2015-06-24 16:33:00

Rohingya stripped of voting rights ahead of key Myanmar election


(Vatican Radio) As a clear sign of loss of citizenship, tens of thousands of Rohingya Muslims who cast ballots in previous elections were left off the voting lists published in Rakhine state this week.

The move was expected after the Myanmar government earlier this year stripped Rohingyas of temporary ‘white-card’ identity documents that previously allowed them to vote, though did not permit them to access state services or other rights granted to citizens. The fact that Rohingya were allowed to vote in the 2010 election that ushered in the country’s quasi-civilian government, has remained a point of contention with majority Rakhine.

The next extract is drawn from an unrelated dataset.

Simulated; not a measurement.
{"reaction": "NbH5 → NbH4 + H", "what": "Loss of H from niobium pentahydride as a radical, in the gas", "about": "Each species is calculated as one uncharged molecule in vacuum, in its lowest form found, whatever its form in a real solid, liquid or vapour. Molecules are chosen to fill series, and some have never been made.", "series": ["Loss of H from MH5 as a radical, in the gas", "Loss of X from NbX5 as a radical, in the gas", "Loss of H from NbHZ4 as a radical, in the gas"], "method": {"program": "The DFT code, in Gaussian basis sets, with all electrons and scalar relativity (X2C).", "structures": "Shapes, conformers and spins were searched with the learned potential OrbMol-v2. The lowest few of each spin were then relaxed in PBE0-D3(BJ), which also gave the harmonic vibrations. That used x2c-TZVPPall on C and H, and the energies' basis on other atoms.", "energies": "Single points on those structures, each with a search for lower electronic states, in x2c-TZVPPall (quadruple zeta from K on) with added diffuse functions, and with no counterpoise correction. Open shells are unrestricted, and so is a singlet where that lowers it. Each species has the spin that is lowest in ωB97M-V, which is the main method. ωB97M(2) is a double hybrid. Its second-order term can fail badly for a partly filled d shell, above all in the first row.", "CCSD(T)": "On restricted Hartree–Fock orbitals, in x2c-TZVPPall, plus MP2's change on going to x2c-QZVPPall with added diffuse functions. Hf to Hg instead have cc-pwCVTZ-PP and cc-pwCVQZ-PP, with core potentials. The valence is correlated, with any shells just under it, and the rest is frozen. It isn't extrapolated to a complete basis.", "thermal_terms": "An ideal gas at 1 bar, of rigid rotors with PBE0-D3(BJ)'s unscaled harmonic vibrations. The entropy of modes under about 100 cm⁻¹ is damped by Grimme's formula. Only one conformer counts, so entropies and free energies of floppy molecules are rough. All the methods share these terms, and the spin–orbit shift.", "charges_and_bond_orders": "Intrinsic charges and spin populations come from the DFT code's own form of intrinsic atomic orbitals, and bond orders are Wiberg–Mayer indices in similar orbitals.", "spin_orbit_coupling": "Its shift is that of self-consistent two-component PBE0, in a triple-zeta basis with spin–orbit core potentials on heavy atoms. A light degenerate radical has its first-order lowering instead, and a free F, Cl or Br atom has its hydride's shift plus that lowering (an atom's from the DFT code's built-in PBE atom)."}, "check_against_measurements": "This reaction counts as unchecked, as the check had too few cases like it. On 30 measured transition metals' bond enthalpies (nearly all to F, Cl or methyl, and none of them to Zr or Hf), ωB97M-V is off by a mean of 18 kJ/mol (4.8%), and passes the marks that were set beforehand.", "check_of_the_search": "Of 139 random reactions that were searched again, with 2.5 times the effort and other random starts, 0 of 263 species and 2 of 32 saddles came out over 4 kJ/mol lower. The largest fall in a barrier was 41 kJ/mol (13%). The reaction enthalpies moved by a mean of 0.1 kJ/mol (0.04%). That leaves out 1 whose repeat hadn't ended.", "products_less_reactants": {"enthalpy_at_298_K_kJ_per_mol": {"ωB97M-V": 228.6, "PBE0-D3(BJ)": 225.6, "r²SCAN-D4": 235.0, "ωB97M(2)": 232.3, "CCSD(T)": 237.5}, "agreement": "The 5 values agree on its sign. They span 12 kJ/mol, or 5% of ωB97M-V's.", "its_parts_kJ_per_mol": {"ωB97M-V electronic energy": 246.5, "spin–orbit shift": 0.0, "PBE0-D3(BJ) zero-point energy": -23.5, "heating to 298 K": 5.6}, "PBE0-D3(BJ)_entropy_at_298_K_J_per_mol_K": 99, "ωB97M-V_Gibbs_energy_at_1_bar_kJ_per_mol": {"298 K": 199, "500 K": 178, "700 K": 157}, "D3(BJ)_dispersion's_part_of_PBE0's_value_kJ_per_mol": 1.6}, "the_broken_bond_in_PBE0-D3(BJ)": {"ligand": "H", "distances_Å": {"Nb–H": 1.774}, "bond_order": 0.93, "relaxed_force_constant_N_per_m": 186, "ligand's_intrinsic_charge_e": -0.28, "ligand's_Bader_charge_e": -0.48, "electronic_energy_to_part_the_unrelaxed_fragments_kJ_per_mol": 297, "their_relaxation_afterwards_kJ_per_mol": {"the rest": -54, "the ligand": 0}}, "ceilings_on_the_rate": {"method": "A rough ceiling, as no path was searched: the equilibrium constant, times the rate at which the two products would rejoin if every collision of hard spheres 5 Å across did so, and at most kT/h. A barrier to rejoining, a change of spin or the need to line up makes the real rate lower, perhaps by powers of ten. It's the forward rate alone, in the high-pressure limit, so a small molecule at a reactor's pressure can be far slower, and a surface far faster. The rates aren't checked against measurements, and an error of 10 kJ/mol changes one 8-fold at 300 °C. The methods share their entropies, whose error can be tenfold too, and isn't in the spread.", "200 °C": {"log10_of_the_rate_per_s": {"ωB97M-V": -9.4, "PBE0-D3(BJ)": -9.1, "r²SCAN-D4": -10.1, "ωB97M(2)": -9.8, "CCSD(T)": -10.4}, "spread_across_methods_in_powers_of_ten": 1.3, "in_ωB97M-V": {"set_by": "the products' parting", "ΔH_kJ_per_mol": 231, "log10_of_the_prefactor_of_exp(−ΔH/RT)_per_s": 16.1}}, "300 °C": {"log10_of_the_rate_per_s": {"ωB97M-V": -5.0, "PBE0-D3(BJ)": -4.7, "r²SCAN-D4": -5.6, "ωB97M(2)": -5.3, "CCSD(T)": -5.8}, "spread_across_methods_in_powers_of_ten": 1.1, "in_ωB97M-V": {"set_by": "the products' parting", "ΔH_kJ_per_mol": 232, "log10_of_the_prefactor_of_exp(−ΔH/RT)_per_s": 16.2}}, "400 °C": {"log10_of_the_rate_per_s": {"ωB97M-V": -1.9, "PBE0-D3(BJ)": -1.7, "r²SCAN-D4": -2.4, "ωB97M(2)": -2.2, "CCSD(T)": -2.6}, "spread_across_methods_in_powers_of_ten": 0.9, "in_ωB97M-V": {"set_by": "the products' parting", "ΔH_kJ_per_mol": 233, "log10_of_the_prefactor_of_exp(−ΔH/RT)_per_s": 16.2}}}, "species": [{"species": "NbH5", "name": "niobium pentahydride", "formula": "H5Nb", "spin": "singlet", "starts_relaxed": {"by the learned potential": 16, "by DFT, until clearly higher": 4}, "in_PBE0-D3(BJ)": {"bonds_to_the_centre": [{"ligand": "H", "count": 2, "distances_Å": {"Nb–H": 1.712}, "bond_order": 0.89, "relaxed_force_constant_N_per_m": 194, "ligand's_intrinsic_charge_e": -0.13}, {"ligand": "H", "count": 2, "distances_Å": {"Nb–H": 1.748}, "bond_order": 0.91, "relaxed_force_constant_N_per_m": 180, "ligand's_intrinsic_charge_e": -0.22}, {"ligand": "H", "count": 1, "distances_Å": {"Nb–H": 1.774}, "bond_order": 0.93, "relaxed_force_constant_N_per_m": 186, "ligand's_intrinsic_charge_e": -0.28}], "angles_degrees": {"H–Nb–H": [64, 70, 105, 116, 118, 120]}, "centre's_charge_e": {"intrinsic": 0.98, "Bader": 1.91}, "dipole_moment_D": 1.55, "highest_filled_level_eV": -8.3, "orbital_gap_eV": 5.17, "zero_point_energy_kJ_per_mol": 82.9, "entropy_at_298_K_J_per_mol_K": 260, "strongest_harmonic_infrared_bands_[cm⁻¹,km/mol]": [[334, 157], [1785, 417], [1809, 137], [1849, 218], [1894, 209]], "atoms_Å": "Nb 0.000 0.000 0.000; H 1.439 0.536 0.756; H -0.147 0.092 -1.740; H -0.198 1.643 0.564; H -0.902 -1.277 0.839; H 1.471 -0.467 -0.742"}}, {"species": "NbH4", "name": "niobium tetrahydride", "formula": "H4Nb", "spin": "doublet", "⟨S²⟩_in_ωB97M-V": 0.755, "starts_relaxed": {"by the learned potential": 16, "by DFT, until clearly higher": 6}, "in_PBE0-D3(BJ)": {"bonds_to_the_centre": [{"ligand": "H", "count": 4, "distances_Å": {"Nb–H": 1.758}, "bond_order": 0.93, "relaxed_force_constant_N_per_m": 191, "ligand's_intrinsic_charge_e": -0.26}], "angles_degrees": {"H–Nb–H": [106, 111]}, "centre's_charge_e": {"intrinsic": 1.02, "Bader": 1.82}, "centre's_intrinsic_spin_population": 1.13, "dipole_moment_D": 0.01, "highest_filled_level_eV": -6.32, "orbital_gap_eV": 3.0, "zero_point_energy_kJ_per_mol": 59.4, "entropy_at_298_K_J_per_mol_K": 244, "strongest_harmonic_infrared_bands_[cm⁻¹,km/mol]": [[417, 186], [519, 380], [1792, 712], [1809, 436]], "atoms_Å": "Nb 0.000 0.000 0.000; H -0.169 1.401 -1.050; H -0.877 0.226 1.507; H 1.681 -0.255 0.448; H -0.632 -1.369 -0.905"}}, {"species": "H", "name": "hydrogen atom", "formula": "H", "smiles": "[H]", "spin": "doublet", "⟨S²⟩_in_ωB97M-V": 0.75}], "run_times": ["search over shapes, conformers and spins, with the learned potential OrbMol-v2, 2 runs (5 to 6 atoms): 13 to 19 s each on 4 vCPUs (AMD EPYC).", "PBE0-D3(BJ) relaxations and vibrations, in the DFT code, 3 runs (1 to 6 atoms): 4 to 379 s each on 4 vCPUs (AMD EPYC, Intel Xeon).", "single points in four functionals, with PBE0's charges and bond orders, in the DFT code, 3 runs (1 to 6 atoms): 7 to 120 s each on 4 vCPUs (AMD EPYC, Intel Xeon).", "PBE0 single points without and with spin–orbit coupling, in the DFT code, 3 runs (1 to 6 atoms): 3 to 27 s each on 4 vCPUs (AMD EPYC).", "CCSD(T) in a triple-zeta basis, and MP2 in a quadruple-zeta one, in the DFT code, 3 runs (1 to 6 atoms): 2 to 49 s each on 4 vCPUs (AMD EPYC).", "PBE0-D3(BJ) single points of the two unrelaxed fragments, in the DFT code (5 atoms): 8 s on 4 vCPUs (AMD EPYC)."]}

Last February hundreds of Buddhists had taken to the streets following the passage of a law that would allow temporary residents who held the ‘white card’ to vote. More than one million Rohingya live in Myanmar, but they are not regarded as citizens by the government.

In 2012, violence between Muslims and Buddhists had left more than 200 dead. The clashes broke out in Rakhine province and sparked religious attacks across the country. The so-called white cards were introduced in 2010 by the former military junta to allow the Rohingya and other minorities to vote in a general election.

Thurein Htut, officer in-charge of Rakhine state’s election commission, said the former white-card holders are not included on the electoral rolls.

“Former white-card holders don’t have a right to vote in the upcoming general election according to the law despite being able to vote in the 2010 election. So they are not mentioned on the voting lists,” Thurein Htut told ucanews.com on Wednesday.

Among those removed from the voting rolls are those with citizenship and naturalized citizen identification cards from IDP camps, admitted Thurein Htut, who said the local government was working to have their names listed on the next ones published.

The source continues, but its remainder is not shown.